What is expected: For each line below, write it out exactly as it appears.

Input data:
****

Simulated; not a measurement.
{"formula": "Mn2NbSe6", "space_group": "C2/m", "property": "plasma frequency and Fermi velocity", "method": {"name": "r²SCAN+rVV10", "program": "The DFT code and BoltzTraP2 26.3.1", "known_error": "In our tests on 28 metals, its plasma frequencies missed the measured ones by 13% in the median and were mostly too high, most of all in the magnets Fe and FeSn, at 1.7 and 2.6 times the measured."}, "notes": ["BoltzTraP2 interpolated the bands from 2143 irreducible k-points. The sums over the Fermi surface are at 300 K, without spin–orbit coupling. The plasma frequency is Drude's, unscreened. All electrons are taken to have one mean free path λ, which isn't calculated. Correlations that make electrons heavier are left out.", "These are the figures of the magnetic order that is given, and can change much with that order.", "The remaining notes are on the crystal's structure and ground state.", "Without a U, r²SCAN+rVV10 can turn an insulating sulfide or selenide with moments into a metal, as r²SCAN did GaV₄S₈ in our tests, though most such metals had no gap in HSE06 either.", "r²SCAN+rVV10 can give a metal moments that are too large, or that the real one lacks, and can choose the wrong order."], "values": {"plasma_frequency_eV": 1.85, "rms_fermi_velocity_1e5_m_per_s": 2.94, "resistivity_times_mean_free_path_1e-16_ohm_m2": 48.0, "lowest_plasma_frequency_eV": 1.04, "highest_plasma_frequency_eV": 2.76, "resistivity_times_mean_free_path_along_best_axis_1e-16_ohm_m2": 24.9, "resistivity_times_mean_free_path_along_worst_axis_1e-16_ohm_m2": 108, "spin_polarisation_of_current_percent": 37}, "structure": {"cell": {"a": 13.425, "b": 3.561, "c": 8.561, "beta": 106.36}, "sites": [["Mn", "4i", 0.3322, 0, 0.6672], ["Nb", "2a", 0, 0, 0], ["Se", "4i", 0.1448, 0, 0.5235], ["Se", "4i", 0.1967, 0, 0.1415], ["Se", "4i", 0.4735, 0, 0.2061]], "relaxed_in": "r²SCAN+rVV10", "starting_structure": "a calculated one from the Alexandria database"}, "ground_state": {"method": "r²SCAN+rVV10", "program": "dft", "energy_above_hull_meV_per_atom": 43, "magnetic_order": "ferromagnetic"}, "notes_on_the_results": {"notes": ["The plasma frequency is 2.76 eV along b, 1.25 at 13° from the normal to the ab plane and 1.04 at 13° from a, with a root mean square of 1.85.", "The resistivity times λ is 24.9 × 10⁻¹⁶ Ω m² along b, 75.7 at 23° from the normal to the ab plane and 108 at 4° from [10−1], with a harmonic mean of 48.0.", "The mean plasma frequency is 1.53 eV for the majority spin and 1.03 eV for the minority spin, which add in squares. In these sums the two spins have 0.28 and 0.05 states per eV and atom, with root-mean-square velocities of 2.62 and 4.42 × 10⁵ m/s. With one relaxation time, the current's spin polarisation is 37%, in favour of the majority spin."]}, "run_times": {"this_property": ["r²SCAN+rVV10 single point with band energies, 11 runs (9 atoms, 640 k-points, spin-polarised): from 39 s (bands at 138 k-points) to 69 s (bands at 536 k-points) on 16 vCPUs (AMD EPYC), summing to 9.3 min.", "BoltzTraP2, band interpolation and Boltzmann transport, 4 runs (9 atoms): from 3 s (11 bands, 138 irreducible k-points) to 35 s (12 bands, 2,143 irreducible k-points) on 4 vCPUs (AMD EPYC), summing to 46 s.", "Together these used 2.5 vCPU-hours."]}}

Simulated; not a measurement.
{"formula": "Rb3NpSb2Te6", "space_group": "C2/m", "property": "Bader charges", "method": {"name": "r²SCAN+rVV10, with Bader's analysis of the density", "program": "our DFT code", "known_error": "In our tests on over 100 crystals, our DFT code's and VASP's mean charges of an element differed by 0.01 e in the median, and by about 0.3 e at most, in perchlorates, where our DFT code's match a calculation with all the electrons."}, "notes": ["A Bader charge is not an oxidation state: in a salt it's usually smaller, and in an alloy it also counts how the atoms share the space.", "Our own script averages the atoms' charges, and gives any maximum of the density on a bond between two like atoms of a non-metal or metalloid to those atoms.", "The values leave out spin–orbit coupling.", "The remaining notes are on the crystal's structure and ground state.", "A partly filled 5f shell has several states in r²SCAN, and a calculation can end in one that is up to 0.1 eV per atom above the lowest, with another gap and another ranking of the magnetic orders.", "The ground state's moments on neptunium are the spins alone, without the orbital moments that spin–orbit coupling brings. The real moments on neptunium, and their order, may be quite different, or they may vanish.", "With moments on an open 5f shell, the gap in r²SCAN+rVV10 was typically one to two thirds of HSE06's in our tests, both without spin–orbit coupling, which may narrow them.", "With spin–orbit coupling a gap in r²SCAN+rVV10 is usually too narrow, so it needn't be nearer the real one than the gap without.", "r²SCAN+rVV10 can choose the wrong magnetic order, or give one to a crystal that really has none."], "caution": "The crystal's structure or ground state is in some doubt; see the notes after the results.", "structure": {"cell": {"a": 7.848, "b": 13.593, "c": 8.854, "beta": 107.21}, "sites": [["Rb", "2a", 0, 0, 0], ["Rb", "4g", 0, 0.3356, 0], ["Np", "2d", 0, 0.5, 0.5], ["Sb", "4h", 0, 0.167, 0.5], ["Te", "4i", 0.2266, 0, 0.7013], ["Te", "8j", 0.2378, 0.3298, 0.7023]], "relaxed_in": "r²SCAN+rVV10", "starting_structure": "a calculated one from the Alexandria database"}, "values": {"mean_charges_e": {"Rb": 0.77, "Np": 1.67, "Sb": 0.74, "Te": -0.91}, "mean_basin_volumes_Å3": {"Rb": 30.1, "Np": 24.5, "Sb": 25.6, "Te": 47.5}}, "ground_state": {"method": "r²SCAN+rVV10", "program": "our DFT code", "energy_above_hull_meV_per_atom": 6, "magnetic_order": "antiferromagnetic"}, "notes_on_the_results": {"notes": ["The remaining notes are on the crystal's structure and ground state.", "The spins lie 7.8 Å or more apart and hardly couple, so they would be paramagnetic at all but the lowest temperatures.", "The ground state's band edges weren't searched for again with spin–orbit coupling, so its gap with that may be too wide."]}, "run_times": {"this_property": ["Our DFT code, r²SCAN+rVV10 single point with Bader charges (24 atoms, 48 k-points, spin-polarised): 3.3 min on 16 vCPUs (Intel Xeon)."]}}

****

Result for this task:
Simulated; not a measurement.
{"formula": "Mn2NbSe6", "space_group": "C2/m", "property": "plasma frequency and Fermi velocity", "method": {"name": "r²SCAN+rVV10", "program": "The DFT code and BoltzTraP2 26.3.1", "known_error": "In our tests on 28 metals, its plasma frequencies missed the measured ones by 13% in the median and were mostly too high, most of all in the magnets Fe and FeSn, at 1.7 and 2.6 times the measured."}, "notes": ["BoltzTraP2 interpolated the bands from 2143 irreducible k-points. The sums over the Fermi surface are at 300 K, without spin–orbit coupling. The plasma frequency is Drude's, unscreened. All electrons are taken to have one mean free path λ, which isn't calculated. Correlations that make electrons heavier are left out.", "These are the figures of the magnetic order that is given, and can change much with that order.", "The remaining notes are on the crystal's structure and ground state.", "Without a U, r²SCAN+rVV10 can turn an insulating sulfide or selenide with moments into a metal, as r²SCAN did GaV₄S₈ in our tests, though most such metals had no gap in HSE06 either.", "r²SCAN+rVV10 can give a metal moments that are too large, or that the real one lacks, and can choose the wrong order."], "values": {"plasma_frequency_eV": 1.85, "rms_fermi_velocity_1e5_m_per_s": 2.94, "resistivity_times_mean_free_path_1e-16_ohm_m2": 48.0, "lowest_plasma_frequency_eV": 1.04, "highest_plasma_frequency_eV": 2.76, "resistivity_times_mean_free_path_along_best_axis_1e-16_ohm_m2": 24.9, "resistivity_times_mean_free_path_along_worst_axis_1e-16_ohm_m2": 108, "spin_polarisation_of_current_percent": 37}, "structure": {"cell": {"a": 13.425, "b": 3.561, "c": 8.561, "beta": 106.36}, "sites": [["Mn", "4i", 0.3322, 0, 0.6672], ["Nb", "2a", 0, 0, 0], ["Se", "4i", 0.1448, 0, 0.5235], ["Se", "4i", 0.1967, 0, 0.1415], ["Se", "4i", 0.4735, 0, 0.2061]], "relaxed_in": "r²SCAN+rVV10", "starting_structure": "a calculated one from the Alexandria database"}, "ground_state": {"method": "r²SCAN+rVV10", "program": "dft", "energy_above_hull_meV_per_atom": 43, "magnetic_order": "ferromagnetic"}, "notes_on_the_results": {"notes": ["The plasma frequency is 2.76 eV along b, 1.25 at 13° from the normal to the ab plane and 1.04 at 13° from a, with a root mean square of 1.85.", "The resistivity times λ is 24.9 × 10⁻¹⁶ Ω m² along b, 75.7 at 23° from the normal to the ab plane and 108 at 4° from [10−1], with a harmonic mean of 48.0.", "The mean plasma frequency is 1.53 eV for the majority spin and 1.03 eV for the minority spin, which add in squares. In these sums the two spins have 0.28 and 0.05 states per eV and atom, with root-mean-square velocities of 2.62 and 4.42 × 10⁵ m/s. With one relaxation time, the current's spin polarisation is 37%, in favour of the majority spin."]}, "run_times": {"this_property": ["r²SCAN+rVV10 single point with band energies, 11 runs (9 atoms, 640 k-points, spin-polarised): from 39 s (bands at 138 k-points) to 69 s (bands at 536 k-points) on 16 vCPUs (AMD EPYC), summing to 9.3 min.", "BoltzTraP2, band interpolation and Boltzmann transport, 4 runs (9 atoms): from 3 s (11 bands, 138 irreducible k-points) to 35 s (12 bands, 2,143 irreducible k-points) on 4 vCPUs (AMD EPYC), summing to 46 s.", "Together these used 2.5 vCPU-hours."]}}

Simulated; not a measurement.
{"formula": "Rb3NpSb2Te6", "space_group": "C2/m", "property": "Bader charges", "method": {"name": "r²SCAN+rVV10, with Bader's analysis of the density", "program": "our DFT code", "known_error": "In our tests on over 100 crystals, our DFT code's and VASP's mean charges of an element differed by 0.01 e in the median, and by about 0.3 e at most, in perchlorates, where our DFT code's match a calculation with all the electrons."}, "notes": ["A Bader charge is not an oxidation state: in a salt it's usually smaller, and in an alloy it also counts how the atoms share the space.", "Our own script averages the atoms' charges, and gives any maximum of the density on a bond between two like atoms of a non-metal or metalloid to those atoms.", "The values leave out spin–orbit coupling.", "The remaining notes are on the crystal's structure and ground state.", "A partly filled 5f shell has several states in r²SCAN, and a calculation can end in one that is up to 0.1 eV per atom above the lowest, with another gap and another ranking of the magnetic orders.", "The ground state's moments on neptunium are the spins alone, without the orbital moments that spin–orbit coupling brings. The real moments on neptunium, and their order, may be quite different, or they may vanish.", "With moments on an open 5f shell, the gap in r²SCAN+rVV10 was typically one to two thirds of HSE06's in our tests, both without spin–orbit coupling, which may narrow them.", "With spin–orbit coupling a gap in r²SCAN+rVV10 is usually too narrow, so it needn't be nearer the real one than the gap without.", "r²SCAN+rVV10 can choose the wrong magnetic order, or give one to a crystal that really has none."], "caution": "The crystal's structure or ground state is in some doubt; see the notes after the results.", "structure": {"cell": {"a": 7.848, "b": 13.593, "c": 8.854, "beta": 107.21}, "sites": [["Rb", "2a", 0, 0, 0], ["Rb", "4g", 0, 0.3356, 0], ["Np", "2d", 0, 0.5, 0.5], ["Sb", "4h", 0, 0.167, 0.5], ["Te", "4i", 0.2266, 0, 0.7013], ["Te", "8j", 0.2378, 0.3298, 0.7023]], "relaxed_in": "r²SCAN+rVV10", "starting_structure": "a calculated one from the Alexandria database"}, "values": {"mean_charges_e": {"Rb": 0.77, "Np": 1.67, "Sb": 0.74, "Te": -0.91}, "mean_basin_volumes_Å3": {"Rb": 30.1, "Np": 24.5, "Sb": 25.6, "Te": 47.5}}, "ground_state": {"method": "r²SCAN+rVV10", "program": "our DFT code", "energy_above_hull_meV_per_atom": 6, "magnetic_order": "antiferromagnetic"}, "notes_on_the_results": {"notes": ["The remaining notes are on the crystal's structure and ground state.", "The spins lie 7.8 Å or more apart and hardly couple, so they would be paramagnetic at all but the lowest temperatures.", "The ground state's band edges weren't searched for again with spin–orbit coupling, so its gap with that may be too wide."]}, "run_times": {"this_property": ["Our DFT code, r²SCAN+rVV10 single point with Bader charges (24 atoms, 48 k-points, spin-polarised): 3.3 min on 16 vCPUs (Intel Xeon)."]}}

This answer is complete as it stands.